Added by Lucas Di Pentima about 2 months ago. Updated about 1 month ago.

Status:
Resolved
Priority:
Normal
Assigned To:
Category:
Deployment
Story points:
-

Description

Instead of fully managing a database service node, allow the admin to create an RDS instance on AWS.

Research on how to get alerting on a DB almost full: https://repost.aws/knowledge-center/storage-full-rds-cloudwatch-alarm


Subtasks 1 (0 open1 closed)

Task #21867: Review 21832-installer-rds-supportResolvedLucas Di Pentima06/14/2024Actions

Related issues

Related to Arvados - Feature #21896: Installer supports RDS alertingNewActions
Related to Arvados - Feature #21897: Installer supports Multi Availability Zone RDSNewActions
Actions #1

Updated by Peter Amstutz about 2 months ago

  • Target version changed from Development 2024-06-05 sprint to Development 2024-06-19 sprint
Actions #2

Updated by Lucas Di Pentima about 2 months ago

  • Status changed from New to In Progress
Actions #3

Updated by Lucas Di Pentima about 2 months ago

  • Description updated (diff)
Actions #4

Updated by Lucas Di Pentima about 1 month ago

21832-installer-rds-support @ 8205cd5

test-provision: #894

  • All agreed upon points are implemented / addressed.
    • Everything except the CloudWatch alerts.
  • Anything not implemented (discovered or discussed during work) has a follow-up story.
    • Not yet, haven't talked with the team if this should be an official installer feature.
  • Code is tested and passing, both automated and manual, what manual testing was done is described
    • Manual tests on the multi-node scenario performed on the sandbox account.
  • Documentation has been updated.
    • New Terraform input params documented on the terrafom.tfvars that get picked up by the docs building scripts.
  • Behaves appropriately at the intended scale (describe intended scale).
    • No change in scale.
  • Considered backwards and forwards compatibility issues between client and server.
    • Yes: This feature is compatible with the already existing DATABASE_EXTERNAL_SERVICE_HOST_OR_IP parameter at local.params file.
  • Follows our coding standards and GUI style guidelines.
    • N/A

This branch adds use_rds boolean parameters in both vpc/ and services/ Terraform directories, each one controlling a related part of the cloud infrastructure needed for RDS to work. There're also other optional parameters to further customize the deployment, but enabling both use_rds params is enough to deploy an RDS instance with a randomly generated password.

Terraform's output includes the database's name, address, username & password as outputs so that they can be used in the local.params and local.params.secrets files.

When DATABASE_EXTERNAL_SERVICE_HOST_OR_IP is set, a new state is installed in the controller node that will make sure the trigram extension is enabled. Also, it'll skip installing a local postgresql server if there's a node set with the database role.

Actions #5

Updated by Brett Smith about 1 month ago

I have two questions mostly because of my unfamiliarity with Salt.

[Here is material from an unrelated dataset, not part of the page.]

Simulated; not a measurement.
{"material": "NbCr₂ on c-BN(001)", "family": "contacts to nitride semiconductors", "design": {"semiconductor": "c-BN", "face": "(001)", "contact": "NbCr2"}, "name": "NbCr₂ on c-BN(001)", "semiconductor": "c-BN", "semiconductor_face": "(001)", "contact": "NbCr2", "contact_structure": "relaxed from COD 1524739", "contact_space_group": "Fd-3m", "spin": "none, so any magnetic order is left out", "terminating_element": null, "segregated_element": null, "method": "Periodic cells of alternating semiconductor and contact, each with two interfaces and its own orientation of the contact, which takes the strain. The learned potential PET-MAD chose each cell's endings and arrangement. Our DFT code then relaxed all but the semiconductor's middle in r²SCAN (PAW, 480 eV). A barrier joins r²SCAN's Fermi level to the bulk's HSE06 band edges through the electrostatic potential in that middle, with spin–orbit coupling in the valence edge. It and the interface energy are means of the cell's two interfaces. The interface energy is against the bulk semiconductor and the strained contact, whose strain energy is the learned potential's, at the chemical potentials given, which are in the middle of any range that is left free, and against the pure element for any added atoms. That with no reservoir has each cell at the potentials that favour it least, of those that the two crystals allow. A relaxation has settled once its forces are under 0.12 eV/Å and the next step promises under 0.03 eV, or once they are under 0.35 eV/Å and two steps have gained under 0.03 eV.", "check_against_measurements": {"summary": "This method failed its comparison with measurements on such contacts. Against published electron barriers of 13 contacts on GaN and AlN, it was 1.16 eV off (root mean square), though studies of n-type and p-type layers differ by more than that among themselves. Within one study, the difference between two contacts was 1.00 eV off, which is worse than the 0.42 eV of predicting none. AlGaN₂, BN, most compounds and interface energies are unchecked. That comparison came before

One, am I following right that our Terraform code chooses the AZ for everything? And it picks the first AZ (the -a one) for most resources, and then the second (-b) for RDS? This is not a parameter the admin can control at all?

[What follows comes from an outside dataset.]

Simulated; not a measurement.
{"material": "amorphous Ta₃₈Ga₃₇Ti₂₅ oxide", "family": "optical oxide films and glasses", "design": {"base": "Ti", "second": "Ta", "second_percent": 38, "third": "Ga", "third_percent": 37, "fourth": null, "fourth_percent": 0}, "nominal_atomic_percent": {"Ga": 12.31, "O": 66.72, "Ta": 12.65, "Ti": 8.32}, "method": "One cell of this glass, which learned potentials quenched from the melt and DFT then relaxed. One cell's values scatter about the glass's. Springs kept the hot anions from pairing. So fast a quench leaves more disorder than a real glass has, and the composition may really crystallise or unmix. VASP then calculated the cells in r²SCAN+rVV10 at one k-point, without spin. A learned potential proposes how the ions follow a strain or a field, and directions in which it slides are pinned. That can leave one cell's modulus a fifth too high. The moduli are Voigt's averages, an upper bound. Neighbours are counted within 1.32 times the cation's usual distance to its three nearest anions, and their means are over the cations. The mean bond length averages each kind of bond's median. The formation energy is from the elements' crystals and molecules, with no correction. The electrons' responses are plain r²SCAN's. The spectrum is of independent electrons on a finer mesh, with the empty bands raised by HSE06's shift. Tauc's line is fitted where α is 30,000 to 200,000 per cm, and no gap is given where it ends well below the cells' lowest transitions. The index is at 633 nm, from ε∞ in a finite field, with that spectrum's dispersion.", "check_against_measurements": {"summary": "Against measurements on dense films and bulk glasses of oxides and oxynitrides, this method's mean error, and its root-mean-square error in a change, were: density 1% low and 5% (45 cases); Young's modulus 18% low and 21% (29 cases); index 1% high and 3% (34 cases); dielectric constant κ 3% low and 37% (76 cases); Tauc gap 13% low and 23% (31 cases, and 1 with no value). Over amorphous materials of all sorts, they were 1% high and 2% for 50 bond lengths, and 1% high and 13% for 53 coordination numbers. No formation energy or thermal conductivity was compared.", "properties": {"density": {"bar": "met", "least_change_taken_as_resolved": "12%"}, "Young's modulus": {"bar": "missed, with an error in a change of 21% (23% among films), against a bar of 11% and 64% for predicting no change", "least_change_taken_as_resolved": "26%"}, "refractive index": {"bar": "missed, with an error in a change of 4.1% among films, against a bar of 3.5% and 19% for predicting no change", "least_change_taken_as_resolved": "7%"}, "dielectric constant κ": {"bar": "missed, with an error in a change of 37% (45% among films), against a bar of 15% and 90% for predicting no change", "least_change_taken_as_resolved": "57%"}, "Tauc gap": {"bar": "missed, with an error in a change of 23%, against a bar of 9% and 39% for predicting no change", "least_change_taken_as_resolved": "26%"}, "mean bond length": {"bar": "missed, with an error in a change of 2.7% among films, against a bar of 2% and 22% for predicting no change", "least_change_taken_as_resolved": "4%"}, "mean coordination number": {"bar": "missed, with an error in a change of 13% (15% among films), against a bar of 10% and 69% for predicting no change", "least_change_taken_as_resolved": "17%"}}}, "atoms_in_the_cell": {"Ga": 12, "O": 64, "Ta": 12, "Ti": 8}, "density_g_per_cm3": 5.951, "youngs_modulus_gpa": 69.161, "mean_coordination": 5.219, "mean_bond_length_angstrom": 1.941, "formation_energy_ev_per_atom": -2.766, "static_dielectric_constant": 16.235, "refractive_index": 2.061, "tauc_gap_ev": 4.549, "bulk_modulus_gpa": 72.964, "shear_modulus_gpa": 25.767, "electronic_dielectric_constant": 4.083, "hse06_gap_between_levels_at_gamma_ev": 4.537, "failures": [], "structure_from_the_learned_potential": {"cubic_cell_side_angstrom": 10.755, "positions_angstrom": {"Ga": [[1.748, 4.286, 3.08], [9.898, 2.886, 2.819], [6.773, 2.925, 5.384], [7.558, 3.374, 1.337], [0.404, 7.264, 2.74], [2.336, 6.247, 0.549], [9.825, 2.721, 5.557], [6.016, 3.083, 8.502], [4.603, 8.03, 10.186], [1.612, 7.675, 8.488], [6.603, 7.63, 5.148], [9.203, 6.931, 7.253]], "O": [[1.572, 0.783, 4.286], [5.566, 2.698, 6.779], [7.833, 4.425, 10.636], [10.58, 4.241, 3.945], [6.839, 6.114, 3.844], [8.116, 10.393, 2.964], [5.438, 4.034, 4.638], [7.225, 9.504, 5.405], [9.597, 8.759, 10.07], [9.285, 5.631, 8.718], [9.128, 1.288, 6.577], [5.184, 8.611, 4.331], [8.251, 4.015, 2.945], [3.605, 4.155, 2.644], [3.014, 2.295, 7.09], [6.385, 4.908, 8.169], [10.257, 5.71, 5.937], [1.451, 5.864, 2.119], [9.484, 6.66, 3.085], [10.607, 8.113, 7.459], [3.417, 7.762, 0.793], [5.474, 6.372, 9.798], [1.836, 6.83, 6.814], [8.289, 10.239, 8.294], [10.31, 2.787, 8.978], [10.199, 0.574, 9.978], [2.069, 9.553, 6.121], [4.332, 10.692, 6.11], [3.656, 1.949, 4.713], [1.066, 6.495, 9.907], [0.571, 3.193, 6.396], [0.891, 0.466, 1.168], [4.32, 6.743, 2.949], [6.494, 1.862, 1.545], [1.106, 7.56, 4.365], [9.585, 1.599, 4.104], [5.793, 4.379, 1.555], [5.466, 7.074, 6.502], [5.215, 10.668, 3.107], [6.91, 1.184, 4.856], [1.072, 0.818, 7.355], [3.462, 1.724, 1.543], [7.613, 10.397, 0.204], [0.186, 4.16, 0.274], [9.265, 2.326, 1.159], [5.594, 9.096, 1.294], [3.742, 4.816, 7.105], [1.618, 9.219, 9.52], [3.145, 4.661, 0.095], [5.017, 2.875, 9.978], [1.865, 2.178, 9.884], [8.229, 6.868, 5.665], [3.514, 7.372, 8.721], [7.718, 7.479, 8.281], [10.012, 9.628, 5.087], [2.814, 9.81, 2.619], [1.052, 2.682, 2.215], [8.329, 3.852, 5.609], [1.365, 4.547, 8.166], [7.6, 7.368, 0.073], [7.549, 2.147, 8.865], [2.426, 4.508, 4.889], [0.544, 8.508, 1.464], [5.763, 9.142, 9.379]], "Ta": [[6.733, 0.032, 1.8], [7.43, 5.935, 9.669], [4.309, 8.673, 2.597], [4.222, 3.356, 0.853], [4.775, 6.125, 7.864], [0.277, 2.175, 0.182], [8.764, 5.487, 4.275], [1.257, 5.122, 6.276], [7.628, 8.999, 9.6], [0.302, 9.598, 10.744], [2.53, 0.662, 5.935], [9.027, 1.201, 8.441]], "Ti": [[1.423, 2.412, 8.078], [0.654, 8.559, 5.762], [5.218, 5.199, 3.133], [8.651, 10.724, 4.754], [2.184, 0.821, 2.517], [0.075, 4.92, 9.445], [5.655, 10.499, 4.928], [3.99, 3.345, 5.728]]}}, "structure_relaxed_by_dft": {"cubic_cell_side_angstrom": 10.72, "positions_angstrom": {"Ga": [[1.777, 4.264, 3.063], [9.879, 2.892, 2.804], [6.768, 2.912, 5.339], [7.539, 3.386, 1.323], [0.43, 7.209, 2.757], [2.361, 6.211, 0.529], [9.82, 2.657, 5.517], [6.037, 3.063, 8.452], [4.563, 8.057, 10.119], [1.581, 7.676, 8.463], [6.555, 7.616, 5.14], [9.145, 6.947, 7.248]], "O": [[1.517, 0.791, 4.305], [5.562, 2.67, 6.735], [7.851, 4.425, 10.584], [10.584, 4.243, 3.975], [6.809, 6.086, 3.832], [8.056, 10.336, 2.946], [5.421, 4.013, 4.612], [7.215, 9.494, 5.42], [9.551, 8.725, 10.093], [9.241, 5.638, 8.688], [9.116, 1.188, 6.486], [5.202, 8.61, 4.287], [8.25, 4.006, 2.94], [3.625, 4.112, 2.62], [3.031, 2.264, 7.067], [6.363, 4.907, 8.148], [10.154, 5.72, 5.934], [1.458, 5.82, 2.085], [9.455, 6.651, 3.1], [10.563, 8.127, 7.448], [3.411, 7.756, 0.796], [5.437, 6.38, 9.764], [1.8, 6.788, 6.813], [8.294, 10.186, 8.285], [10.3, 2.771, 8.953], [10.193, 0.561, 9.946], [2.033, 9.485, 6.082], [4.307, 10.632, 6.117], [3.634, 1.91, 4.691], [1.059, 6.479, 9.881], [0.593, 3.179, 6.354], [0.895, 0.466, 1.182], [4.277, 6.732, 2.958], [6.386, 1.924, 1.558], [1.148, 7.316, 4.415], [9.561, 1.562, 4.043], [5.798, 4.429, 1.527], [5.402, 7.048, 6.471], [5.136, 10.674, 3.112], [6.887, 1.18, 4.792], [1.061, 0.829, 7.35], [3.449, 1.686, 1.526], [7.566, 10.452, 0.212], [0.206, 4.148, 0.275], [9.22, 2.309, 1.14], [5.553, 9.139, 1.28], [3.722, 4.761, 7.091], [1.62, 9.215, 9.504], [3.196, 4.636, 0.064], [5.046, 2.835, 9.934], [1.887, 2.184, 9.865], [8.157, 6.852, 5.668], [3.48, 7.371, 8.684], [7.665, 7.49, 8.282], [9.991, 9.493, 4.99], [2.753, 9.761, 2.68], [1.053, 2.67, 2.214], [8.335, 3.82, 5.595], [1.32, 4.546, 8.096], [7.523, 7.379, 0.109], [7.594, 2.153, 8.769], [2.462, 4.477, 4.86], [0.572, 8.481, 1.51], [5.727, 9.186, 9.343]], "Ta": [[6.663, 0.078, 1.815], [7.39, 5.943, 9.642], [4.269, 8.661, 2.579], [4.258, 3.315, 0.85], [4.727, 6.097, 7.841], [0.277, 2.166, 0.186], [8.726, 5.478, 4.29], [1.208, 5.118, 6.174], [7.588, 9.004, 9.632], [0.31, 9.565, 0.027], [2.5, 0.635, 5.927], [9.058, 1.166, 8.372]], "Ti": [[1.465, 2.439, 8.067], [0.647, 8.449, 5.73], [5.203, 5.204, 3.116], [8.641, 10.644, 4.726], [2.179, 0.828, 2.542], [0.065, 4.916, 9.413], [5.63, 10.488, 4.925], [3.973, 3.33, 5.694]]}}, "run_times": ["melt and quench on the learned potential PET-MAD-S 1.6, 6 runs (96 to 97 atoms): 5,336 to 5,586 s each on 4 vCPUs (AMD EPYC).", "r²SCAN+rVV10 relaxation in VASP, 6 runs (96 to 97 atoms): 1,462 to 2,966 s each on 16 vCPUs (AMD EPYC, Intel Xeon).", "r²SCAN response to a field in VASP, 4 runs (96 to 97 atoms): 1,477 to 2,589 s each on 16 vCPUs (AMD EPYC, Intel Xeon).", "r²SCAN+rVV10 force constants in VASP, 4 runs (96 to 97 atoms): 1,020 to 2,153 s each on 16 vCPUs (AMD EPYC, Intel Xeon).", "r²SCAN+rVV10 elastic constants in VASP, 6 runs (96 to 97 atoms): 1,812 to 2,515 s each on 16 vCPUs (AMD EPYC, Intel Xeon).", "HSE06 levels in VASP, 4 runs (96 to 97 atoms): 228 to 449 s each on 16 vCPUs (AMD EPYC, Intel Xeon).", "r²SCAN optical spectrum in VASP, 4 runs (96 to 97 atoms): 672 to 1,589 s each on 16 vCPUs (AMD EPYC).", "r²SCAN response to a field in VASP (again, by damped steps, as the Born charges had missed their sum rule) (97 atoms): 1,890 s on 16 vCPUs (Intel Xeon)."]}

Second, was there any particular rationale for setting the initial size at 20GB? My information might be out of date, but last I checked, I belive RDS instances grow at a static rate of 1-2GB when needed, and there's a little performance hit every time this happens. That's probably fine for an instance that's truly starting from scratch, but might get annoying if you plan to arv-copy a bunch of data over from somewhere else. I wonder if it would make more sense to default the initial allocation as some percentage of the admin's total allocation? Say 20% or something?

In general I wonder if we should give the admin more control over the RDS creation parameters—in the existing deploy where PostgreSQL lives on the controller node, they implicitly have a lot of control just by choosing the controller instance type. But I'm totally fine with that being a follow-up story/ies.

  • All agreed upon points are implemented / addressed.
    • Everything except the CloudWatch alerts.
  • Anything not implemented (discovered or discussed during work) has a follow-up story.
    • Not yet, haven't talked with the team if this should be an official installer feature.

If we decide it should be then I think the CloudWatch alerts need to have a follow-up story too.

Thanks.

Actions #6

Updated by Lucas Di Pentima about 1 month ago

Brett Smith wrote in #note-5:

One, am I following right that our Terraform code chooses the AZ for everything? And it picks the first AZ (the -a one) for most resources, and then the second (-b) for RDS? This is not a parameter the admin can control at all?

The Terraform code never allowed to specify a custom AZ, just used the first one of the configured region. Now we also use the second one, but just because the RDS subnet group requires more than one AZ (even if the RDS itself is configured as a single-AZ instance, like in our case -- see 2867dc0 commit message).

This ticket might be under-specified: I can add the possibility of configuring a custom AZ, but wanted to clarify that we never did, it's not a regression of this branch.

Second, was there any particular rationale for setting the initial size at 20GB? My information might be out of date, but last I checked, I belive RDS instances grow at a static rate of 1-2GB when needed, and there's a little performance hit every time this happens. That's probably fine for an instance that's truly starting from scratch, but might get annoying if you plan to arv-copy a bunch of data over from somewhere else. I wonder if it would make more sense to default the initial allocation as some percentage of the admin's total allocation? Say 20% or something?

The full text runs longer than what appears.